Most quantum mechanical potentials are not translationally invariant...
... because those potentials are externally imposed from some overarching system whose dynamics you're not explicitly considering. The momentum goes to that overarching system.
As an example, consider the hamiltonian of the electron in an $\rm H_2^+$ molecular ion, which reads
$$
\hat H_\mathrm{electronic} = \frac{\hat{\mathbf p}^2}{2m} - \frac{e^2}{4\pi\epsilon_0}\left[\frac{1}{|\hat{\mathbf r}-\mathbf R_1|}+\frac{1}{|\hat{\mathbf r}-\mathbf R_2|}\right],
$$
in the Born-Oppenheimer approximation, with the two protons clamped at positions $\mathbf R_1$ and $\mathbf R_2$. This is not translation-invariant in $\mathbf r$, so its conjugate $\mathbf p$ is not conserved.

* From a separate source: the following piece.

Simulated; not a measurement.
{"formula": "NaCl", "space_group": "Fm-3m", "property": "an insulator's quasiparticle gap, with spin–orbit coupling", "method": {"name": "G₀W₀ with spin–orbit coupling, starting from the crystal as relaxed in r²SCAN", "program": "dft", "run_in": "G₀W₀ from r²SCAN", "as_run": ["G₀W₀ from r²SCAN, by the DFT code, on the structure that r²SCAN relaxed in the DFT code, with the screening's full dependence on frequency and without phonons."], "in_general": "One step of many-body perturbation theory corrects the band edges, usually r²SCAN's. With elements beyond Ni, each then moves as spin–orbit coupling moves it in r²SCAN. Excitons and phonons are left out. On 23 heavy-atom crystals it missed measured gaps by 0.2 eV on average and 0.9 at worst, mostly too wide. Beyond those, CsF's was 0.8 too narrow. Copper's filled d levels make gaps about 1 eV too narrow, probably partly because our basis is incomplete. The DFT code calculates the quasiparticle levels, and r²SCAN's with and without the coupling. Our own scripts extrapolate the first in plane waves and k-points, interpolate them onto the crystal's denser bands, and add the coupling's effect.", "caveats": ["No parameter was fitted to measurement, but r²SCAN is G₀W₀'s usual start here because it came nearest to measured gaps in tests, which may have included this crystal."]}, "notes": ["G₀W₀ from r²SCAN, by the DFT code, on the structure that r²SCAN relaxed in the DFT code, with the screening's full dependence on frequency and without phonons."], "values": {"band_gap_by_G₀W₀_in_eV": 8.62, "least_direct_gap_by_G₀W₀_in_eV": 8.62, "excess_of_the_least_direct_gap_over_the_band_gap_by_G₀W₀_in_eV": 0}, "structure": {"cell": {"a": 5.606}, "sites": [["Na", "4a", 0, 0, 0], ["Cl", "4b", 0.5, 0.5, 0.5]], "relaxed_in": "r²SCAN", "starting_structure": "a measured one from the Crystallography Open Database"}, "notes_on_the_results": {"notes": ["Band gap by G₀W₀: 8.62 eV, direct, at Γ. Other k-points, in another valley or along a flat band, lie so near an edge in energy that whether the gap is direct is too close to tell. Taken at face value, the valence band is 0.04 eV lower at a point near k = (0.18, 0.18, 0) than at Γ. Here k is in the reciprocal axes of the conventional cell. No atom is heavy enough for spin–orbit coupling to matter, so it wasn't calculated.", "In r²SCAN, G₀W₀'s two edge states lie 5.97 eV apart. With bare exact exchange in place of r²SCAN's exchange and correlation they would lie 13.7 eV apart, so screening takes back 5.0 eV. The quasiparticles' weights Z are 0.82 at the top and 0.87 at the bottom.", "Convergence: 128 k-points, with the screening and the empty bands cut off at 100 eV, give an unconverged 8.31 eV. Extrapolating the mesh, from 64 and 128 points, changes that by −0.02 eV. Extrapolating the basis, by runs with harder PAW files and cutoffs of up to 600 eV on a coarser mesh, changes it by +0.33 eV. The numerical error is about ±0.06 eV, mostly from the basis."], "on_the_method": {"caveats": ["The numerical error is about ±0.06 eV, mostly from the basis."], "uncertainty_of_the_calculation": {"band gap": "0.06 eV"}}}, "run_times": {"this_calculation": ["G₀W₀@r²SCAN quasiparticle energies with their ground state, 6 runs (2 atoms): from 1 s (2×2×2 k-mesh, 108 bands, 100 eV screening cutoff) to 85 s (2×2×2 k-mesh, 1,478 bands, 600 eV screening cutoff) on 4 vCPUs (Intel Xeon), summing to 2.7 min.", "r²SCAN single point with band energies (2 atoms, 6×6×6 k-mesh, bands at 9 k-points): 3 s on 4 vCPUs (Intel Xeon).", "Together these used 11 vCPU-minutes."]}}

To see where that momentum goes, simply extend your description of the dynamics so that the overarching system that imposes the potential (in this case, the protons) is fully included within the dynamics, i.e.
$$
\hat H_\mathrm{full} = \frac{\hat{\mathbf p}_1^2}{2m} + \frac{\hat{\mathbf p}_2^2}{2m} + \frac{\hat{\mathbf p}^2}{2m} - \frac{e^2}{4\pi\epsilon_0}\left[\frac{1}{|\hat{\mathbf r}-\hat{\mathbf R}_1|}+\frac{1}{|\hat{\mathbf r}-\hat{\mathbf R}_2|}\right].
$$
Then the hamiltonian does become translationally invariant (where the translation must move all of $\mathbf R_1$, $\mathbf R_2$ and $\mathbf r$ by the same amount), and the conjugate variable (the center-of-mass momentum, $\mathbf P = \mathbf p_1 + \mathbf p_2 + \mathbf p$) is conserved.
Identical considerations hold in every other such situation.